My body is filled with sunlight, boiling beneath my skin (because I’ve been trapped indoors for too long). Soon I must return to where I am from.
I am happiest in the dark early mornings, before the birds are awake, when I am blind in the woods and finally focused on what’s going on around me, inside me. There is no hum of machinery, slowly and constantly fraying my soul. There is no concrete, only snapping twigs if I venture off course carelessly.
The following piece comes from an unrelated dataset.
"here": "0, (*Ge)₂(*SiCl)GeCl, bond to *Ge (a back bond)"}, {"series": "A molecule breaks one of a surface atom's bonds (the etchant: HCl; the proton's relay: none; the surface: Si₀.₅Ge₀.₅(100)-(2×1), with one Cl on each dimer atom; the site: 3; the atom's end groups at first: Cl; the kind of bond: one to the solid; the earlier steps' gas: Cl₂)", "what_changes": "the number of earlier steps on that atom, and where an atom has unlike bonds the one that breaks", "here": "0, (*Ge)₂(*SiCl)GeCl, bond to *Ge (a back bond)"}, {"series": "A molecule breaks one of a surface atom's bonds (the etchant: HX; the proton's relay: none; the surface: Si₀.₅Ge₀.₅(100)-(2×1), with one X on each dimer atom; the site: atom 52, (*Ge)₂(*SiX)GeX; the bond: to *Ge (a back bond); the atom's end groups: X; the atom's bonds to the solid: 3)", "what_changes": "the halogen X", "here": "Cl"}], "method": {"slab": "The slab was cut from the bulk crystal, with 7 atomic layers and an H-capped back. The lowest 2 layers and their H are held. For this record DFT relaxed all but the 32 held atoms of the slab's 80 (Ge₂₈Si₂₈H₁₆Cl₈), in a periodic cell of 11.07 by 11.07 Å at 90° (1.22 nm²) that is 27.5 Å high. The cell's sides and the held atoms' places were set beforehand, with our DFT code, another plane-wave PAW code.", "dft": "Plane-wave PAW DFT in VASP 6.6.1, with a cutoff of 500 eV, a 2×2 mesh of k-points shifted from Γ by 0.5 and 0.5 of a step, Gaussian smearing of 0.01 eV and a dipole correction. Each gas is one molecule in a box, at the same cutoff. The PAW datasets are VASP's Cl_h, Ge_GW, Ge_d, H_GW and Si, whose projectors are applied in real space on slabs. Of an element's two, the one with the d shell as valence is for its atoms in the bonds that the search named, those that leave, those bound to N, O or F before the step, and a gas's. Structures were converged on r²SCAN+rVV10's own forces, to 0.03 eV/Å unless a doubt says otherwise, by our optimiser, in which a learned potential only chooses the next point. Each energy is then a single point from a fresh start, with its total moment held at a whole number. Where a closed shell on a slab had orbitals that polarise easily, or a narrow gap, a start with opposed moments was tried too, and a triplet if that won, if the gap was narrow or, in r²SCAN+rVV10, if one atom had filled and empty levels close together. A molecule with a small gap was tried at other total moments. Other methods began from r²SCAN+rVV10's moments, and on a slab kept an open shell's total. The lowest state is given, and that search can miss a lower one. The values in HSE06-D3(BJ), rev-vdW-DF2 and RPBE are such single points on r²SCAN+rVV10's structures, and not those methods' own minima or saddles. RPBE has no dispersion term, so can put a state that dispersion binds, as it does a large adsorbed molecule, far too high. Short launches in RPBE start each run, seed its spins, and print the charges of r²SCAN+rVV10's orbitals, which they then hold still. Their energies and forces, of which VASP can warn, aren't used.", "search": "Paths were searched with the potential PET-MAD (PET-MAD-S 1.6, learned from r²SCAN without spin), with D3(BJ) added. From 2 choices of reacting atoms it relaxed 96 poses with the bonds half made, tried to climb from 2 of them to saddles, and drove the bonds from 10 other starts, and found 4 paths, repeats included. 4 of the lowest paths were then tried in DFT. The record gives one that runs downhill from the gas if there is one, and otherwise the lowest, preferring those without side reactions. Each saddle has a negative curvature in DFT, and was followed down on both sides. A lower path, or another reaction altogether, may exist. Any barrier between the gas and the path's start wasn't searched for in DFT. Beside those counts, a second search from 22 new starts, with another learned potential, offered DFT two further paths. The lowest product was also sought by a second search, from new starts.", "clusters": "A value “on a cluster” is the slab's in HSE06-D3(BJ), plus the named method's less HSE06-D3(BJ)'s on H16Cl2Ge4Si5, which is cut from each structure around the reacting atoms, with H on its 15 cut bonds. A gas is its own cluster. Those runs are PySCF's, all-electron and scalar-relativistic (X2C), with density fitting and no counterpoise correction. The functionals are in x2c-TZVPPall with added diffuse functions, and the VV10 and rVV10 terms are evaluated on densities that were converged without them. Whatever the cluster leaves out, such as most of a molecule's binding by dispersion, stays the hybrid's. As a test of the cut, the change from r²SCAN+rVV10 to HSE06-D3(BJ) in the barrier differs by 0.02 eV between cluster and slab, or 1% of that value. In six steps of deposition, ωB97M-V's values on a cluster lay a mean 0.07 eV (6%) from its values on the whole slab in our DFT code, mostly binding more, and 0.19 eV (25%) for one adsorption.", "zero_point_terms": "They are harmonic, from the vibrations of 10 atoms at and around the reacting bonds, with all the others held. DFT's are from central differences of 0.03 Å, which soften the turning of an X–H, so that a free H₂'s or HF's reads up to about 200i cm⁻¹. By an estimate on 1,800 cases, that moves a zero-point term by at most 0.02 eV (about 2% of a usual barrier), and a rate by over 0.3 decades in 4% of those with rates, and by 0.9 at most."}, "known_errors": ["Where 19 saddles from the same search were set against experiments, mostly for small molecules on silicon and metals, r²SCAN+rVV10's energy from the gas was off by 0.38 eV on average (76% of their mean size), and too low in 18. Against seven measured activation energies of eliminations from silanes, halodisilanes and germanes in the gas, r²SCAN+rVV10 with zero-point terms was off by 0.18 eV on average (8%), and missed our mark on the changes between like reactions (0.28 eV off, or about 100% of their mean size). On those molecules ωB97M-V (7%) and CCSD(T) (5%) met our marks. The highest step of one atom's removal didn't predict the measured activation energies of eight whole etches of Si and SiO₂, and missed our mark. Four of those, all by halogens or their atoms, had a stage for which no path to a stable product was found, and the other four were off by 1.0 eV on average (about 80%). These checks, and any counts of repeated searches, are from calculations in our DFT code, another code. The quickest 15 of 28 steps that were searched afresh in both codes had the same outcomes, and their r²SCAN+rVV10 barriers and other energies differed by a mean 0.012 eV (about 1%), and at most 0.04 eV. The other 13 are pending.", "In a random 32 steps with a whole barrier, a harder search from another seed moved that by a mean 0.02 eV (2%), and lowered no highest saddle by over 0.05 eV. Of eight with a partial or stray path, it lowered one by 1.05 eV (75% of those barriers' mean). Of 11 with no barrier, it gave a saddle in one. Of 127 steps that were searched with several choices of relay for the proton, which can't change the reaction energy, missed lower forms made that differ by over 0.1 eV (15% of its mean size) in seven, and by over 0.4 eV in two.", "Energies are electronic ones, extrapolated to no smearing, with no zero-point, thermal or entropy terms and no spin–orbit coupling. They hold for this slab and coverage, and the slab's size wasn't varied for this case."], "doubts": ["The alloy is one random arrangement, with each layer half Ge and every dimer Si–Ge, whereas Ge gathers at a real face.", "Some of these results are doubtful; see the notes after them."], "reacting_bonds": {"mechanism_searched": "The reacting Ge atom gains Cl, and the Ge atom from which it parts gains H.", "site_and_mechanism": "directly", "bonds_to_form": ["Ge52–Cl81", "Ge45–H82"], "bonds_to_break": ["Cl81–H82", "Ge52–Ge45"]}, "outcome": "One saddle was found on the path.", "values": [{"quantity": "barrier", "definition": "The energy of the saddle less that of the adsorbed complex. The path itself starts 0.26 eV above the latter, and no barrier between those two was calculated.", "eV": {"r²SCAN+rVV10": 1.73, "HSE06-D3(BJ)": 1.86, "rev-vdW-DF2": 1.54, "RPBE": 2.15, "ωB97M-V on a cluster": 2.08}, "agreement": "The slab's 3 methods with dispersion span 0.32 eV, or 18% of r²SCAN+rVV10's value.", "zero_point_term_to_add_eV": {"r²SCAN+rVV10": -0.06}}, {"quantity": "saddle's energy from the gas", "definition": "The energy of the saddle less that of the reactants apart. It's negative where the saddle lies below the gas's level.", "eV": {"r²SCAN+rVV10": 1.56, "HSE06-D3(BJ)": 1.69, "rev-vdW-DF2": 1.39, "RPBE": 2.21, "ωB97M-V on a cluster": 1.92}, "agreement": "The slab's 3 methods with dispersion agree on the sign, and span 0.30 eV, or 19% of r²SCAN+rVV10's value. RPBE, without dispersion, has the same sign as r²SCAN+rVV10.", "zero_point_term_to_add_eV": {"r²SCAN+rVV10": -0.04}}, {"quantity": "reverse barrier", "definition": "The energy of the saddle less that of the path's end.", "eV": {"r²SCAN+rVV10": 1.24, "HSE06-D3(BJ)": 1.29, "rev-vdW-DF2": 1.12, "RPBE": 1.17, "ωB97M-V on a cluster": 1.55}, "agreement": "The slab's 3 methods with dispersion span 0.17 eV, or 14% of r²SCAN+rVV10's value.", "zero_point_term_to_add_eV": {"r²SCAN+rVV10": -0.09}}, {"quantity": "largest rise", "definition": "Each method's own largest rise from one state to a later one, between the reactants and the products, among the states that it calculated. In r²SCAN+rVV10 it's from the adsorbed complex to the saddle.", "eV": {"r²SCAN+rVV10": 1.73, "HSE06-D3(BJ)": 1.86, "rev-vdW-DF2": 1.54, "RPBE": 2.21, "ωB97M-V on a cluster": 2.08}, "agreement": "The slab's 3 methods with dispersion span 0.32 eV, or 18% of r²SCAN+rVV10's value.", "zero_point_term_to_add_eV": {"r²SCAN+rVV10": -0.06}}, {"quantity": "adsorption energy", "definition": "The energy of the adsorbed complex less that of the reactants apart. It's negative where the gas binds, before it reacts. Only places near the reacting sites were searched.", "eV": {"r²SCAN+rVV10": -0.17, "HSE06-D3(BJ)": -0.17, "rev-vdW-DF2": -0.15, "RPBE": 0.06, "ωB97M-V on a cluster": -0.15}, "agreement": "The slab's 3 methods with dispersion agree on the sign, and span 0.02 eV, or 12% of r²SCAN+rVV10's value. RPBE, without dispersion, has the opposite sign to r²SCAN+rVV10.", "zero_point_term_to_add_eV": {"r²SCAN+rVV10": 0.02}}, {"quantity": "reaction energy", "definition": "The energy of the path's end less that of the reactants apart. It's negative where the step releases energy. The product is the minimum in which this path ends, and may not be the lowest.", "eV": {"r²SCAN+rVV10": 0.32, "HSE06-D3(BJ)": 0.41, "rev-vdW-DF2": 0.27, "RPBE": 1.04, "ωB97M-V on a cluster": 0.37}, "agreement": "The slab's 3 methods with dispersion agree on the sign, and span 0.14 eV, or 44% of r²SCAN+rVV10's value. RPBE, without dispersion, has the same sign as r²SCAN+rVV10.", "zero_point_term_to_add_eV": {"r²SCAN+rVV10": 0.05}}], "rate_constants": {"about": "log₁₀ of rates in s⁻¹ over one saddle at one site, by harmonic transition-state theory. Each takes its method's energies, and r²SCAN+rVV10's quantum vibrations of the atoms that the zero-point terms cover, with those under 50 cm⁻¹ raised to that. The spread is that of the methods with dispersion. It isn't the whole error, since tunnelling, other paths, anharmonic motion and the other atoms' entropy are left out. None is given where a barrier is too low for the theory, or from a molecule that the method binds by under 3kT. They haven't been checked against measurements, and aren't rates of growth or etching.", "tables": [{"of": "From the gas over the saddle. It's for a free site and an ideal gas at 1 Torr, and holds while adsorbed molecules mostly desorb again. None is given where they would mostly fill the site.", "rates": [{"celsius": 25, "log10_per_second": {"r²SCAN+rVV10": -23.0, "HSE06-D3(BJ)": -25.3, "rev-vdW-DF2": -20.1, "RPBE": -34.0, "ωB97M-V on a cluster": -29.1}, "spread_in_decades": 9.0}, {"celsius": 250, "log10_per_second": {"r²SCAN+rVV10": -11.9, "HSE06-D3(BJ)": -13.2, "rev-vdW-DF2": -10.3, "RPBE": -18.2, "ωB97M-V on a cluster": -15.4}, "spread_in_decades": 5.1}, {"celsius": 600, "log10_per_second": {"r²SCAN+rVV10": -5.9, "HSE06-D3(BJ)": -6.6, "rev-vdW-DF2": -4.9, "RPBE": -9.6, "ωB97M-V on a cluster": -8.0}, "spread_in_decades": 3.1}]}, {"of": "From the adsorbed complex over the saddle. The molecule can desorb instead, so this doesn't rank gases by how readily they react.", "rates": [{"celsius": 25, "log10_per_second": {"r²SCAN+rVV10": -16.9, "HSE06-D3(BJ)": -19.0, "rev-vdW-DF2": -13.7, "RPBE": null, "ωB97M-V on a cluster": -22.7}, "spread_in_decades": 9.0}, {"celsius": 250, "log10_per_second": {"r²SCAN+rVV10": -4.9, "HSE06-D3(BJ)": -6.1, "rev-vdW-DF2": null, "RPBE": null, "ωB97M-V on a cluster": null}}]}, {"of": "Backwards from the path's end over the saddle.", "rates": [{"celsius": 25, "log10_per_second": {"r²SCAN+rVV10": -6.9, "HSE06-D3(BJ)": -7.6, "rev-vdW-DF2": -4.8, "RPBE": -5.7, "ωB97M-V on a cluster": -12.1}, 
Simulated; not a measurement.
{"material": "amorphous Zr₅₇Hf₄₃ oxide", "family": "amorphous high-κ oxides", "design": {"base": "Zr", "second": "Hf", "second_percent": 43, "third": null, "third_percent": 0, "fourth": null, "fourth_percent": 0, "nitrogen": 0}, "nominal_atomic_percent": {"Hf": 14.33, "O": 66.67, "Zr": 19.0}, "method": "One cell of this glass, which learned potentials quenched from the melt and DFT then relaxed. One cell's values scatter about the glass's. Springs kept the hot anions from pairing. So fast a quench leaves more disorder than a real glass has, and the composition may really crystallise or unmix. VASP then calculated the cells in r²SCAN+rVV10 at one k-point, without spin. A cell counts as relaxed if no force is over 0.15 eV/Å. A learned potential proposes how the ions follow a strain or a field, and directions in which it slides are pinned. That can leave one cell's modulus a fifth too high. The moduli are Voigt's averages, an upper bound. Neighbours are counted within 1.32 times the cation's usual distance to its three nearest anions, and their means are over the cations. The mean bond length averages each kind of bond's median. The formation energy is from the elements' crystals and molecules, whose runs had their own cutoff and k-meshes, with no correction. The electrons' responses are plain r²SCAN's. The spectrum is of independent electrons on a finer mesh, with the empty bands raised by HSE06's shift. Tauc's line is fitted where α is 30,000 to 200,000 per cm, and no gap is given where it ends well below the cells' lowest transitions. The index is at 633 nm, from ε∞ in a finite field, with that spectrum's dispersion.", "check_against_measurements": {"summary": "Against measurements on dense films and bulk glasses of oxides and oxynitrides, this method's mean error, and its root-mean-square error in a change, were: density 1% low and 5% (45 cases); Young's modulus 18% low and 21% (29 cases); index 1% high and 3% (34 cases); dielectric constant κ 3% low and 37% (76 cases); Tauc gap 13% low and 23% (31 cases, and 1 with no value). Over amorphous materials of all sorts, they were 1% high and 2% for 50 bond lengths, and 1% high and 13% for 53 coordination numbers. No formation energy or thermal conductivity was compared.", "properties": {"density": {"bar": "met", "least_change_taken_as_resolved": "12%"}, "Young's modulus": {"bar": "missed, with an error in a change of 21% (23% among films), against a bar of 11% and 64% for predicting no change", "least_change_taken_as_resolved": "26%"}, "refractive index": {"bar": "missed, with an error in a change of 4.1% among films, against a bar of 3.5% and 19% for predicting no change", "least_change_taken_as_resolved": "7%"}, "dielectric constant κ": {"bar": "missed, with an error in a change of 37% (45% among films), against a bar of 15% and 90% for predicting no change", "least_change_taken_as_resolved": "57%"}, "Tauc gap": {"bar": "missed, with an error in a change of 23%, against a bar of 9% and 39% for predicting no change", "least_change_taken_as_resolved": "26%"}, "mean bond length": {"bar": "missed, with an error in a change of 2.7% among films, against a bar of 2% and 22% for predicting no change", "least_change_taken_as_resolved": "4%"}, "mean coordination number": {"bar": "missed, with an error in a change of 13% (15% among films), against a bar of 10% and 69% for predicting no change", "least_change_taken_as_resolved": "17%"}}}, "known_limit": "In the comparison with measurements, five of nine films with much La or Zr had a calculated κ of 1.6 to 1.8 times the measured one, though two of LaLuO₃ had a third too little. So a rise in κ that comes from adding either may not be real.", "atoms_in_the_cell": {"Hf": 15, "O": 68, "Zr": 19}, "density_g_per_cm3": 7.421, "mean_coordination": 6.706, "mean_bond_length_angstrom": 2.126, "formation_energy_ev_per_atom": -3.688, "static_dielectric_constant": 23.049, "refractive_index": 2.176, "tauc_gap_ev": 5.029, "electronic_dielectric_constant": 4.579, "hse06_gap_between_levels_at_gamma_ev": 5.119, "failures": ["It gave no elastic constants. They came out unstable, which this method's noise can cause."], "structure_from_the_learned_potential": {"cubic_cell_side_angstrom": 10.748, "positions_angstrom": {"Hf": [[1.581, 7.285, 9.651], [4.653, 4.518, 0.115], [5.079, 2.866, 7.891], [9.639, 7.078, 7.707], [1.629, 3.749, 4.506], [7.225, 8.284, 9.66], [6.135, 8.732, 4.976], [6.66, 6.433, 2.431], [8.039, 10.714, 7.489], [2.682, 2.061, 9.929], [0.245, 1.004, 5.944], [3.034, 8.447, 6.279], [4.515, 7.63, 0.482], [6.999, 9.777, 2.08], [8.542, 3.283, 7.029]], "O": [[8.988, 3.824, 8.974], [0.467, 0.928, 0.889], [10.107, 10.482, 4.51], [5.79, 9.221, 0.356], [2.146, 7.61, 4.584], [4.216, 9.595, 5.135], [7.144, 3.39, 5.523], [5.432, 2.642, 10.069], [9.081, 8.898, 10.241], [4.89, 7.468, 6.276], [7.984, 5.123, 3.278], [0.394, 8.335, 8.377], [10.533, 2.724, 7.156], [8.158, 2.751, 0.306], [3.181, 9.681, 7.783], [2.102, 2.009, 5.971], [8.394, 1.727, 3.305], [5.374, 5.741, 3.886], [3.274, 4.972, 4.832], [7.033, 2.107, 8.038], [4.973, 1.977, 5.943], [7.997, 7.96, 1.829], [0.566, 6.706, 0.611], [4.019, 1.218, 8.541], [5.782, 4.852, 9.114], [3.555, 0.463, 0.275], [6.445, 6.749, 0.227], [0.445, 2.029, 4.121], [9.009, 0.828, 9.461], [10.255, 7.134, 3.092], [6.059, 2.883, 3.203], [1.118, 1.01, 9.189], [5.674, 8.248, 2.933], [4.989, 4.571, 6.768], [6.605, 10.377, 9.058], [8.925, 10.327, 1.681], [3.133, 8.757, 10.242], [6.28, 0.862, 1.254], [3.13, 8.152, 1.966], [8.674, 1.389, 6.085], [7.493, 7.256, 4.636], [8.174, 6.541, 9.035], [1.025, 3.466, 10.076], [3.547, 6.131, 10.041], [6.442, 4.451, 1.145], [1.675, 10.102, 5.526], [0.566, 9.516, 2.507], [5.306, 7.963, 8.899], [7.383, 10.048, 3.978], [3.517, 2.685, 3.79], [9.031, 5.325, 6.615], [10.513, 4.666, 3.974], [0.357, 5.856, 8.665], [4.492, 5.947, 1.654], [10.146, 3.121, 1.764], [8.189, 8.662, 7.75], [3.152, 3.641, 8.625], [0.825, 9.095, 0.003], [10.119, 7.607, 5.78], [5.231, 0.587, 3.692], [3.435, 3.102, 0.877], [10.122, 10.474, 7.323], [8.976, 5.303, 0.92], [1.962, 5.038, 2.671], [2.859, 0.389, 2.837], [6.569, 10.409, 6.211], [1.241, 4.756, 6.163], [2.713, 6.929, 7.744]], "Zr": [[4.433, 1.629, 2.141], [7.918, 3.39, 2.269], [4.585, 6.253, 7.928], [1.109, 4.122, 7.936], [10.224, 0.88, 2.74], [3.434, 0.761, 4.925], [0.404, 8.749, 4.437], [6.895, 1.326, 4.752], [0.027, 5.207, 1.99], [10.214, 2.355, 10.519], [10.606, 10.171, 9.271], [6.973, 1.389, 10.175], [7.758, 4.93, 10.165], [9.946, 8.394, 1.321], [3.359, 6.354, 3.385], [5.074, 3.945, 4.784], [4.411, 10.045, 9.196], [9.135, 6.075, 4.711], [2.275, 9.855, 1.312]]}}, "structure_relaxed_by_dft": {"cubic_cell_side_angstrom": 10.715, "positions_angstrom": {"Hf": [[1.746, 7.298, 9.656], [4.617, 4.546, 0.08], [5.128, 2.888, 8.034], [9.692, 7.194, 7.711], [1.671, 3.629, 4.713], [7.238, 8.283, 9.547], [6.003, 8.56, 4.83], [6.782, 6.421, 2.376], [7.932, 10.708, 7.419], [2.73, 2.102, 10.011], [0.223, 0.893, 5.85], [2.916, 8.221, 6.065], [4.57, 7.827, 0.581], [7.044, 9.8, 1.962], [8.478, 3.272, 7.059]], "O": [[9.209, 3.816, 8.999], [0.553, 0.946, 1.007], [9.946, 10.389, 4.477], [5.921, 9.399, 0.255], [1.923, 7.413, 4.469], [4.052, 9.093, 4.636], [7.511, 4.229, 5.578], [5.467, 2.563, 10.163], [9.143, 8.753, 10.152], [4.874, 7.335, 6.202], [8.256, 4.988, 3.01], [0.582, 8.429, 8.2], [10.387, 2.61, 6.949], [8.071, 2.875, 0.213], [3.571, 9.905, 7.026], [2.078, 1.711, 5.93], [8.35, 1.746, 3.477], [5.349, 5.679, 3.713], [3.238, 5.065, 4.828], [7.079, 2.225, 8.171], [5.258, 2.077, 6.027], [8.128, 8.112, 1.859], [0.872, 6.506, 0.734], [3.978, 1.246, 8.577], [5.908, 4.866, 9.135], [3.456, 0.623, 0.573], [6.493, 6.864, 0.226], [0.387, 1.994, 4.075], [9.0, 0.823, 9.411], [10.192, 6.942, 3.081], [6.027, 2.87, 3.437], [1.235, 0.828, 9.275], [5.671, 8.193, 2.631], [4.931, 4.543, 6.84], [6.554, 10.437, 8.924], [8.582, 0.241, 1.283], [3.262, 8.947, 10.038], [6.173, 1.102, 1.527], [3.044, 8.256, 1.876], [8.321, 1.448, 6.053], [7.398, 7.095, 4.406], [8.095, 6.512, 8.837], [0.988, 3.319, 9.908], [3.656, 6.335, 9.972], [6.465, 4.558, 1.166], [1.534, 9.816, 5.464], [0.265, 9.4, 2.392], [5.397, 8.017, 8.701], [7.253, 9.99, 3.899], [3.471, 2.702, 3.978], [9.546, 5.22, 6.867], [10.561, 4.618, 4.273], [0.34, 6.069, 8.852], [4.382, 6.008, 1.537], [9.956, 3.126, 1.748], [8.213, 8.704, 7.718], [3.489, 3.781, 9.078], [0.869, 8.929, 10.684], [9.85, 7.494, 5.72], [5.023, 0.506, 3.814], [3.453, 3.181, 1.014], [10.001, 10.512, 7.269], [9.121, 5.831, 0.722], [1.87, 4.844, 2.733], [2.643, 0.352, 3.035], [6.424, 10.161, 6.166], [1.685, 4.327, 6.572], [2.733, 7.013, 7.72]], "Zr": [[4.221, 1.664, 2.299], [7.707, 3.185, 2.261], [4.594, 6.238, 7.933], [0.508, 4.221, 8.057], [10.087, 0.821, 2.756], [3.392, 0.427, 5.053], [0.182, 8.552, 4.319], [6.751, 1.167, 4.685], [10.641, 5.083, 2.192], [10.113, 2.248, 10.54], [10.601, 10.101, 9.188], [6.965, 1.268, 10.346], [7.816, 5.0, 10.161], [10.05, 7.897, 1.12], [3.232, 6.264, 3.223], [5.01, 4.033, 4.866], [4.458, 9.974, 8.749], [8.907, 5.712, 4.887], [2.107, 9.988, 1.34]]}}, "run_times": ["melt and quench on the learned potential PET-MAD-S 1.6 (with VASP's single points, to correct its pressure), 4 runs (99 atoms): 5,641 to 10,044 s each on 4 vCPUs (AMD EPYC, Intel Xeon).", "r²SCAN+rVV10 relaxation in VASP, 6 runs (99 to 102 atoms): 300 to 1,304 s each on 16 vCPUs (AMD EPYC, Intel Xeon).", "r²SCAN response to a field in VASP, 4 runs (99 to 102 atoms): 1,273 to 2,703 s each on 16 vCPUs (AMD EPYC).", "r²SCAN+rVV10 force constants in VASP, 4 runs (99 to 102 atoms): 419 to 910 s each on 16 vCPUs (AMD EPYC, Intel Xeon).", "r²SCAN+rVV10 elastic constants in VASP, 5 runs (99 to 102 atoms): 791 to 1,302 s each on 16 vCPUs (AMD EPYC).", "HSE06 levels in VASP, 4 runs (99 to 102 atoms): 217 to 298 s each on 16 vCPUs (AMD EPYC).", "r²SCAN optical spectrum in VASP, 4 runs (99 to 102 atoms): 589 to 1,066 s each on 16 vCPUs (AMD EPYC, Intel Xeon).", "melt and quench on the learned potential PET-MAD-S 1.6, 2 runs (102 atoms): 5,128 to 8,525 s each on 4 vCPUs (AMD EPYC, Intel Xeon).", "r²SCAN+rVV10 elastic constants in VASP, with no result: 856 s on 16 vCPUs (AMD EPYC)."]}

When I am so lucky, I can lean against my family, and with their support watch the horizon as new color marks another day. The sunset brings pink, the flushed cheek of a friend whose face I can no longer touch; the orange of the pressed flower I sent my grandmother in the last letter. I wonder where it is now, that flower? Broken in the bottom of a storage box? Pressed into a bible? It shouldn’t matter. Soon all is the shade of blue, of white, and there are flowers growing beside me.
Here in my home, lessons are easier yet much more complex than the foreign language of classroom conversation. I am growing as an elm, my mistakes turning into mushrooms at my feet. I can be as a fiery red thorn bush, aggressive and angry, ripping at you if you come too close. Tomorrow I will be an apple tree. You can bury your favorite dog under me.
My home is my soul which belongs in nature. I am the woods and it is me. I breathe because it lets me, I breathe because it tells me that life should be so simple. And I breathe because of the wind, because when it blows I am inspired to finally exhale. I cry because even the clouds need release.
And I smile, because every morning there’s a sunrise, and my promise to return.